Let’s Play Mono-Poly: BERT Can Reveal Words’ Polysemy Level and Partitionability into Senses
Abstract
Pre-trained language models (LMs) encode rich information about linguistic structure but their knowledge about lexical polysemy remains unclear. We propose a novel experimental setup for analysing this knowledge in LMs specifically trained for different languages (English, French, Spanish and Greek) and in multilingual BERT. We perform our analysis on datasets carefully designed to reflect different sense distributions, and control for parameters that are highly correlated with polysemy such as frequency and grammatical category. We demonstrate that BERT-derived representations reflect words' polysemy level and their partitionability into senses. Polysemy-related information is more clearly present in English BERT embeddings, but models in other languages also manage to establish relevant distinctions between words at different polysemy levels.
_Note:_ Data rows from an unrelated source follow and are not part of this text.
Relaxed structures: Sc2TeSe

Films of Sc2TeSe with (11-20) faces were cut to different thicknesses. Each has the bulk's composition, and bare surfaces. Indices refer to the conventional cell of the ordered crystal (P-6m2). The in-plane lattice was held at the bulk's, and all atoms relaxed.

Sc2TeSe (P-6m2), relaxed in PBEsol:
{"group": "P-6m2", "cell": {"a": 3.863, "c": 6.85}, "sites": [["Sc", "2g", 0, 0, 0.2671], ["Se", "1f", "2/3", "1/3", 0.5], ["Te", "1c", "1/3", "2/3", 0]]}

The (11-20) surface of Sc2TeSe (P-6m2), 3.9 Å film, relaxed in r2SCAN:
8
Lattice="6.8167 0 0 0 6.8516 0 0 0 14.9307" pbc="T T F"
Te 0 1.713 5.949
Se 3.408 5.139 6.373
Sc 1.728 0 7.465
Sc 5.088 0 7.465
Sc 1.728 3.426 7.465
Sc 5.088 3.426 7.465
Se 3.408 1.713 8.558
Te 0 5.139 8.982

The (11-20) surface of Sc2TeSe (P-6m2), 3.9 Å film, relaxed in PBEsol:
8
Lattice="6.8497 0 0 0 6.6913 0 0 0 14.9307" pbc="T T F"
Te 0 1.673 5.96
Se 3.425 5.019 6.377
Sc 1.736 0 7.465
Sc 5.114 0 7.465
Sc 1.736 3.346 7.465
Sc 5.114 3.346 7.465
Se 3.425 1.673 8.553
Te 0 5.018 8.971

The (11-20) surface of Sc2TeSe (P-6m2), 5.8 Å film, relaxed in r2SCAN:
12
Lattice="6.8167 0 0 0 6.8516 0 0 0 16.8614" pbc="T T F"
Te 0 1.223 6.195
Se 3.408 5.58 6.509
Sc 1.812 3.436 6.723
Sc 5.004 3.436 6.723
Sc 1.811 0.015 8.431
Sc 5.006 0.015 8.431
Se 3.408 2.208 8.431
Te 0 4.672 8.431
Sc 1.812 3.436 10.138
Sc 5.004 3.436 10.138
Se 3.408 5.58 10.352
Te 0 1.223 10.667

The (11-20) surface of Sc2TeSe (P-6m2), 5.8 Å film, relaxed in PBEsol:
12
Lattice="6.8497 0 0 0 6.6913 0 0 0 16.8614" pbc="T T F"
Te 0 1.167 6.246
Se 3.425 5.467 6.541
Sc 1.822 3.354 6.744
Sc 5.028 3.354 6.744
Sc 1.82 0.02 8.431
Sc 5.029 0.02 8.431
Se 3.425 2.176 8.431
Te 0 4.553 8.431
Sc 1.822 3.354 10.118
Sc 5.028 3.354 10.118
Se 3.425 5.467 10.321
Te 0 1.167 10.615

The (11-20) surface of Sc2TeSe (P-6m2), 7.7 Å film, relaxed in r2SCAN:
16
Lattice="6.8167 0 0 0 6.8516 0 0 0 18.792" pbc="T T F"
Te 0 1.281 6.074
Se 3.408 5.502 6.4
Sc 1.825 3.41 6.814
Sc 4.992 3.41 6.814
Sc 1.806 0.031 8.163
Sc 5.01 0.031 8.163
Se 3.408 2.261 8.595
Te 0 4.628 8.563
Te 0 1.202 10.229
Se 3.408 5.687 10.197
Sc 1.806 3.457 10.629
Sc 5.01 3.457 10.629
Sc 1.825 6.836 11.978
Sc 4.992 6.836 11.978
Se 3.408 2.076 12.392
Te 0 4.707 12.718

The (11-20) surface of Sc2TeSe (P-6m2), 7.7 Å film, relaxed in PBEsol:
16
Lattice="6.8497 0 0 0 6.6913 0 0 0 18.792" pbc="T T F"
Te 0 1.235 6.144
Se 3.425 5.369 6.451
Sc 1.814 3.333 6.886
Sc 5.036 3.333 6.886
Sc 1.817 0.029 8.21
Sc 5.033 0.029 8.21
Se 3.425 2.222 8.626
Te 0 4.525 8.606
Te 0 1.179 10.186
Se 3.425 5.568 10.166
Sc 1.817 3.374 10.582
Sc 5.033 3.374 10.582
Sc 1.814 6.678 11.906
Sc 5.036 6.678 11.906
Se 3.425 2.023 12.341
Te 0 4.581 12.648

The (11-20) surface of Sc2TeSe (P-6m2), 9.7 Å film, relaxed in r2SCAN:
20
Lattice="6.8167 0 0 0 6.8516 0 0 0 20.7227" pbc="T T F"
Te 0 1.236 6.102
Se 3.408 5.542 6.458
Sc 1.841 3.397 6.731
Sc 4.976 3.397 6.731
Sc 1.806 0.03 8.221
Sc 5.01 0.03 8.221
Te 0 4.635 8.423
Se 3.408 2.228 8.493
Te 0 1.143 10.361
Sc 1.809 3.465 10.361
Sc 5.008 3.465 10.361
Se 3.408 5.752 10.361
Se 3.408 2.228 12.23
Te 0 4.635 12.299
Sc 1.806 0.03 12.502
Sc 5.01 0.03 12.502
Sc 1.841 3.397 13.991
Sc 4.976 3.397 13.991
Se 3.408 5.542 14.265
Te 0 1.236 14.621

The (11-20) surface of Sc2TeSe (P-6m2), 9.7 Å film, relaxed in PBEsol:
20
Lattice="6.8497 0 0 0 6.6913 0 0 0 20.7227" pbc="T T F"
Te 0 1.185 6.2
Se 3.425 5.411 6.532
Sc 1.83 3.319 6.83
Sc 5.02 3.319 6.83
Sc 1.817 0.029 8.297
Sc 5.032 0.029 8.297
Se 3.425 2.181 8.54
Te 0 4.534 8.489
Te 0 1.123 10.361
Sc 1.821 3.382 10.361
Sc 5.029 3.382 10.361
Se 3.425 5.63 10.361
Se 3.425 2.181 12.183
Te 0 4.534 12.234
Sc 1.817 0.029 12.426
Sc 5.032 0.029 12.426
Sc 1.83 3.319 13.892
Sc 5.02 3.319 13.892
Se 3.425 5.411 14.19
Te 0 1.185 14.523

Our results contribute to a better understanding of the knowledge encoded in contextualised representations and open up new avenues for multilingual lexical semantics research.
Author Biography
Aina Garí Soler
I’m a PhD student at the TLP group of the LIMSI lab, in Orsay, France, under the supervision of Marianna Apidianaki and Alexandre Allauzen. My thesis is part of the ANR MultiSem project.
My broad research area is Natural Language Processing, and more concretely I am working on Computational Lexical Semantics. My interests include representations of words and meaning in context, paraphrasing, lexical style and semantic ambiguity.